I’m reading “The Given Day” by Dennis LeHane. It’s not the kind of book my parents would have approved. The language you know. Tonight I read a passage that helps put words to my real feeling about growing up in the church.
The story is set in 1917 America. Luther and Lila left Ohio when he lost his job and moved to Oklahoma where her aunt would help him get a job. At their arrival Aunt Marta learned that Lila was pregnant and not married to Luther. Uncle Cornelius is a minister and neither was going to allow an unmarried couple to live together in sin in their home. Besides, Luther needed to man up and marry the woman he made with child. They were married that night. Luther sort of loved Lila, but at 22 was not ready to settle down to one woman.
Luther got a job and began spending nights out with the boys drinking whisky, playing pool and taking small amounts of heron.
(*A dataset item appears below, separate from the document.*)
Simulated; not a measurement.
{"formula": "Na14Cd2O9", "space_group": "P-3", "property": "phonon spectrum", "method": {"name": "harmonic phonons by finite displacements in r²SCAN", "program": "The DFT code for the forces and phonopy 4.13 for the interpolation, with our own scripts for the force constants and sums", "known_error": "In our tests of r²SCAN on insulators without moments, the highest optical frequency at Γ, without any longitudinal shift, was typically 1.3% from the measured one (91 crystals) and the entropy at 298 K 1.2% (62), with nine in ten within about 6 and 4%, but one soft polar mode was 30% too low."}, "notes": ["The force constants are from frozen waves at 4 distinct wavevectors, on a superlattice that is at least 13 Å across.", "The LO–TO splitting is from Born charges and ε∞ found by perturbation theory with r²SCAN.", "The optical frequencies at Γ are without the shift of the longitudinal modes.", "The sums over the modes are given whether or not the crystal survives to each temperature, and leave out anharmonicity and thermal expansion.", "An instability between the calculated wavevectors could be missed, as could a weak one to a uniform strain.", "The Debye temperature is that of a Debye spectrum with the same mean frequency, and can lie far from the usual one, which rests on the sound waves.", "The dispersion's lines are in the reciprocal axes of the conventional cell, and run from Γ up to the wave that doubles the primitive cell. A point with * is interpolated, which is least sure for the lowest branches, and can make a real mode imaginary. At ζ = 0 the longitudinal modes have their shift for that direction.", "The remaining notes are on the crystal's structure and ground state.", "The gap of an oxide of Zn, Cd, In or tetravalent Sn in r²SCAN is often half the real one."], "structure": {"cell": {"a": 6.728, "c": 9.374}, "sites": [["Na", "2c", 0, 0, 0.2539], ["Na", "6g", 0.0411, 0.3583, 0.0922], ["Na", "6g", 0.0609, 0.6867, 0.4094], ["Cd", "2d", "1/3", "2/3", 0.7403], ["O", "1a", 0, 0, 0], ["O", "2d", "1/3", "2/3", 0.9753], ["O", "6g", 0.0388, 0.6947, 0.6598]], "relaxed_in": "r²SCAN", "starting_structure": "a calculated one from the Materials Project"}, "values": {"has_imaginary_modes": false, "highest_frequency_cm-1": 502, "optical_frequencies_at_gamma_cm-1": [82, 82, 102, 106, 106, 110, 117, 117, 126, 126, 136, 136, 141, 155, 155, 156, 162, 167, 167, 169, 169, 179, 197, 197, 198, 202, 205, 205, 207, 207, 219, 224, 233, 241, 241, 245, 246, 253, 253, 257, 257, 270, 273, 273, 275, 275, 281, 286, 294, 294, 297, 298, 298, 299, 310, 310, 320, 320, 323, 323, 324, 324, 340, 371, 418, 421, 421, 428, 428, 437, 488, 492], "highest_longitudinal_frequency_at_gamma_cm-1": 493, "frequencies_at_zone_boundary_cm-1": {"A": [49, 49, 57, 57, 83, 84, 111, 111, 117, 117, 117, 122, 122, 125, 142, 142, 149, 149, 153, 157, 162, 162, 171, 176, 176, 185, 193, 193, 213, 216, 220, 220, 225, 225, 235, 235, 237, 243, 243, 244, 244, 256, 256, 259, 259, 259, 270, 277, 283, 283, 284, 287, 287, 293, 296, 296, 312, 312, 315, 315, 323, 323, 330, 332, 332, 367, 389, 421, 421, 427, 428, 428, 484, 488, 494], "L": [71, 74, 83, 84, 94, 97, 108, 115, 117, 118, 121, 124, 129, 131, 132, 138, 146, 146, 149, 157, 157, 163, 172, 180, 185, 186, 193, 197, 199, 208, 213, 216, 216, 222, 227, 227, 231, 237, 240, 245, 250, 250, 255, 256, 261, 265, 265, 272, 273, 277, 279, 286, 287, 292, 297, 300, 300, 303, 306, 308, 332, 332, 344, 350, 355, 362, 384, 412, 414, 427, 429, 447, 470, 499, 502], "M": [72, 77, 81, 86, 95, 100, 100, 112, 114, 118, 120, 126, 132, 134, 137, 140, 145, 153, 153, 156, 161, 162, 172, 174, 175, 178, 182, 208, 209, 213, 216, 216, 221, 221, 224, 230, 232, 234, 236, 239, 240, 246, 252, 256, 257, 262, 267, 267, 273, 281, 283, 288, 292, 293, 300, 303, 304, 305, 309, 318, 318, 336, 345, 351, 358, 362, 375, 411, 414, 428, 428, 447, 470, 499, 501]}, "dispersion_cm-1": {"(ζ, 0, 0)": {"ζ = 0": [0, 0, 0, 82, 82, 102, 106, 107, 110, 117, 123, 126, 126, 136, 136, 141, 155, 156, 156, 162, 167, 168, 169, 169, 179, 197, 197, 198, 202, 205, 205, 207, 207, 219, 224, 233, 241, 245, 245, 246, 253, 257, 257, 258, 270, 273, 275, 275, 277, 281, 286, 294, 297, 298, 298, 299, 306, 310, 320, 320, 320, 323, 324, 324, 340, 364, 371, 418, 421, 421, 428, 437, 488, 492, 492], "ζ = 1/4*": [42, 47, 74, 84, 88, 91, 109, 113, 117, 119, 123, 125, 129, 133, 136, 137, 145, 151, 152, 156, 158, 168, 174, 178, 182, 184, 194, 197, 203, 209, 213, 214, 218, 223, 225, 226, 233, 238, 240, 245, 249, 253, 259, 261, 262, 264, 271, 272, 274, 283, 285, 286, 291, 294, 300, 302, 304, 307, 310, 315, 320, 329, 339, 346, 352, 357, 374, 416, 416, 423, 433, 437, 480, 496, 498], "ζ = 1/2": [72, 77, 81, 86, 95, 100, 100, 112, 114, 118, 120, 126, 132, 134, 137, 140, 145, 153, 153, 156, 161, 162, 172, 174, 175, 178, 182, 208, 209, 213, 216, 216, 221, 221, 224, 230, 232, 234, 236, 239, 240, 246, 252, 256, 257, 262, 267, 267, 273, 281, 283, 288, 292, 293, 300, 303, 304, 305, 309, 318, 318, 336, 345, 351, 358, 362, 375, 411, 414, 428, 428, 447, 470, 499, 501]}, "(ζ, ζ, 0)": {"ζ = 0": [0, 0, 0, 82, 82, 102, 106, 107, 110, 117, 123, 126, 126, 136, 136, 141, 155, 156, 156, 162, 167, 168, 169, 169, 179, 197, 197, 198, 202, 205, 205, 207, 207, 219, 224, 233, 241, 245, 245, 246, 253, 257, 257, 258, 270, 273, 275, 275, 277, 281, 286, 294, 297, 298, 298, 299, 306, 310, 320, 320, 320, 323, 324, 324, 340, 364, 371, 418, 421, 421, 428, 437, 488, 492, 492], "ζ = 1/3*": [78, 83, 83, 88, 88, 92, 109, 114, 114, 118, 123, 123, 129, 135, 138, 138, 139, 146, 146, 159, 162, 162, 174, 174, 183, 188, 188, 200, 200, 202, 212, 219, 219, 219, 229, 230, 230, 232, 232, 240, 249, 249, 253, 255, 255, 264, 264, 266, 277, 277, 282, 288, 288, 289, 302, 305, 305, 309, 309, 312, 315, 343, 343, 357, 357, 361, 376, 412, 412, 429, 439, 439, 468, 501, 501], "ζ = 1/2": [72, 77, 81, 86, 95, 100, 100, 112, 114, 118, 120, 126, 132, 134, 137, 140, 145, 153, 153, 156, 161, 162, 172, 174, 175, 178, 182, 208, 209, 213, 216, 216, 221, 221, 224, 230, 232, 234, 236, 239, 240, 246, 252, 256, 257, 262, 267, 267, 273, 281, 283, 288, 292, 293, 300, 303, 304, 305, 309, 318, 318, 336, 345, 351, 358, 362, 375, 411, 414, 428, 428, 447, 470, 499, 501]}, "(0, 0, ζ)": {"ζ = 0": [0, 0, 0, 82, 82, 102, 106, 106, 110, 117, 117, 126, 126, 136, 136, 141, 155, 155, 156, 162, 167, 167, 169, 169, 179, 197, 197, 199, 202, 205, 205, 207, 207, 219, 224, 233, 241, 241, 246, 248, 253, 253, 257, 257, 270, 273, 273, 275, 275, 281, 287, 294, 294, 297, 298, 298, 310, 310, 320, 320, 323, 323, 324, 324, 327, 371, 398, 418, 421, 421, 428, 428, 486, 488, 493], "ζ = 1/4*": [28, 28, 46, 73, 73, 99, 110, 110, 112, 115, 115, 127, 127, 136, 136, 138, 154, 154, 154, 158, 163, 163, 173, 173, 175, 189, 194, 194, 208, 211, 211, 216, 216, 218, 233, 238, 240, 240, 244, 249, 249, 253, 258, 258, 263, 263, 270, 280, 281, 281, 286, 291, 291, 294, 297, 297, 311, 311, 316, 316, 323, 323, 329, 329, 329, 369, 392, 421, 421, 424, 428, 428, 485, 488, 493], "ζ = 1/2": [49, 49, 57, 57, 83, 84, 111, 111, 117, 117, 117, 122, 122, 125, 142, 142, 149, 149, 153, 157, 162, 162, 171, 176, 176, 185, 193, 193, 213, 216, 220, 220, 225, 225, 235, 235, 237, 243, 243, 244, 244, 256, 256, 259, 259, 259, 270, 277, 283, 283, 284, 287, 287, 293, 296, 296, 312, 312, 315, 315, 323, 323, 330, 332, 332, 367, 389, 421, 421, 427, 428, 428, 484, 488, 494]}}, "density_of_states": {"bin_width_cm-1": 40, "percent_of_modes": [0, 3, 10, 13, 10, 15, 15, 14, 7, 2, 6, 2, 3]}, "mean_frequency_cm-1": 241, "mean_frequency_by_element_cm-1": {"Na": 206, "Cd": 129, "O": 320}, "debye_temperature_of_the_mean_frequency_K": 462, "widest_gap_cm-1": 20, "branch_groups": [{"branches": 67, "range_cm-1": [0, 398], "kinetic_energy_percent": {"Na": 62, "O": 29}}, {"branches": 5, "range_cm-1": [410, 447], "kinetic_energy_percent": {"O": 90}}, {"branches": 3, "range_cm-1": [467, 502], "kinetic_energy_percent": {"O": 92}}], "zero_point_energy_meV_per_atom": 44.8, "vibrational_free_energy_meV_per_atom": {"50 K": 45, "100 K": 43, "200 K": 30, "298 K": 8, "600 K": -100, "1000 K": -301}, "vibrational_entropy_J_per_K_mol_atoms": {"50 K": 1.5, "100 K": 6.5, "200 K": 17.3, "298 K": 25.5, "600 K": 41.8, "1000 K": 54.3}, "isochoric_heat_capacity_J_per_K_mol_atoms": {"50 K": 3.8, "100 K": 11.2, "200 K": 19.2, "298 K": 22.0, "600 K": 24.1, "1000 K": 24.6}, "isochoric_specific_heat_at_298_K_J_per_g_K": 0.796, "mean_on_site_force_constant_N_per_m": {"Na": 65, "Cd": 161, "O": 106}, "rms_displacement_along_one_axis_at_298_K_Å": {"Na": 0.114, "Cd": 0.091, "O": 0.099}, "rms_displacement_along_one_axis_at_0_K_Å": {"Na": 0.064, "Cd": 0.039, "O": 0.063}, "rms_displacement_by_axis_at_298_K_Å": {"Na": {"c": 0.114, "perpendicular to c": 0.115}, "Cd": {"c": 0.095, "perpendicular to c": 0.089}, "O": {"c": 0.097, "perpendicular to c": 0.099}}}, "ground_state": {"method": "r²SCAN", "program": "dft", "energy_above_hull_meV_per_atom": 2, "magnetic_order": "none"}, "notes_on_the_results": {"notes": ["The zone's boundary is listed only where a wave doubles the cell. The softest mode there has 46% of its kinetic energy on Cd, 37% on Na and 16% on O, and moves the atoms mostly perpendicular to c."]}, "run_times": {"this_property": ["r²SCAN single point, 119 runs: from 9 s (25 atoms, 96 k-points) to 98 s (50 atoms, 48 k-points) on 16 vCPUs (AMD EPYC), summing to 79 min.", "r²SCAN DFPT permittivity and Born charges with their ground state (25 atoms, 48 k-points, further k-points of its own for the field's response): 54 s on 16 vCPUs (AMD EPYC).", "phonopy, phonon spectrum and thermal properties from given force constants (25 atoms): 14 s on 4 vCPUs (AMD EPYC).", "phonopy, phonon density of states from given force constants (25 atoms): 7 s on 4 vCPUs (AMD EPYC).", "phonopy, phonon dispersion from given force constants (25 atoms): 2 s on 4 vCPUs (AMD EPYC).", "Together these used 21 vCPU-hours."]}}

He feels Lila is holding him back. On Sundays they attend church and spend the afternoon with the aunt and uncle. Luther is upset that they all seem to be trying to be white folk. He hates them for this and thinks they will never be accepted no matter how hard they imitate white behavior.
So often the Sunday afternoon conversation turned to what God thought about things and it irritated Luther. This quote hit me like a ton of bricks.
“Their saying fell more along the lines of ‘The Lord hates a …’ and ‘The Lord don’t …’ and “The Lord shall not abide …’ Making God sound like one irritable master, quick with the whip.
All I knew as a young teen was that I didn’t like church. I didn’t like the screaming, the crying, the threatening and I was afraid of God. Few at that time in history came to God because of love and compassion, but rather as a fire insurance policy to escape hell. I have told many a person that growing up in my church I believed God had declared that anything fun for a teen was a sin. The only thing they never mentioned was what to do about sexual urges so a good many kids stayed out of pool halls and movie theaters and did not play cards, but needing to do something with their time they were necking in very dark places. No one said they couldn’t.
I good friend of mine drew me into a Bible quizzing program with Youth for Christ. What that did was cause me to begin to read the Bible. That led me to a grand search for the “no’s” of God. There were some, But I found more “do’s”. Neither did I find a single no about most of what I was hearing preachers say was an abomination to the Lord. In fact I began to see how ticked off God was at all the phony baloney leaders laying guilt trips on people He loved and laying burdens on the laity that were to heavy to bear.
1 comment:
Great post. I wholeheartedly agree!!!